Chiral amino acid- and amino alcohol-oxalamides are well-known as versatile and efficient gelators of various lipophilic and polar organic solvents and water. To further explore the capacity of the amino acid/oxalamide structural fragment as a gelation-generating motif, the dioxalamide dimethyl esters 1(6)Me and 1(9)Me, and dicarboxylic acid 2(6)OH/2(9)OH derivatives containing flexible methylene bridges with odd (9; n=7) and even (6; n=4) numbers of methylene groups were prepared. Their self-assembly motifs and gelation properties were studied by using a number of methods (FTIR, (1)H NMR spectroscopy, CD, TEM, DSC, XRPD, molecular modeling, MMFF94, and DFT). In contrast to the previously studied chiral bis(amino acid or amino alcohol) oxalamide gelators, in which no chiral morphology was ever observed in the gels, the conformationally more flexible 1(6)Me, 1(9)Me, 2(6)OH, and 2(9)OH provide gelators that are capable of forming diverse aggregates of achiral and chiral morphologies, such as helical fibers, twisted tapes, nanotubules, straight fibers, and tapes, in some cases coexisting in the same gel sample. It is shown that the differential scanning calorimetry (DSC)-determined gelation enthalpies could not be correlated with gelator and solvent clogP values.

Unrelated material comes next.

First-principles data

DFT (r2SCAN) run on orthorhombic Co₅Ni₇ [Cmmm] finished: magnetisation = 1.31 T, spin polarisation at Fermi level = -67 %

Spectroscopic results show that intermolecular hydrogen-bonding between the oxalamide units provides the major and self-assembly directing intermolecular interaction in the aggregates. Molecular modeling studies reveal that molecular flexibility of gelators due to the presence of the polymethylene bridges gives three conformations (zz, p1, and p2) close in energy, which could form oxalamide hydrogen-bonded layers. The aggregates of the p1 and p2 conformations tend to twist due to steric repulsion between neighboring iBu groups at chiral centers. The X-ray powder diffraction (XRPD) results of 1(6)Me and 1(9)Me, xerogels prove the formation of p1 and p2 gel aggregates, respectively. The latter results explain the formation of gel aggregates with chiral morphology and also the simultaneous presence of aggregates of diverse morphology in the same gel system.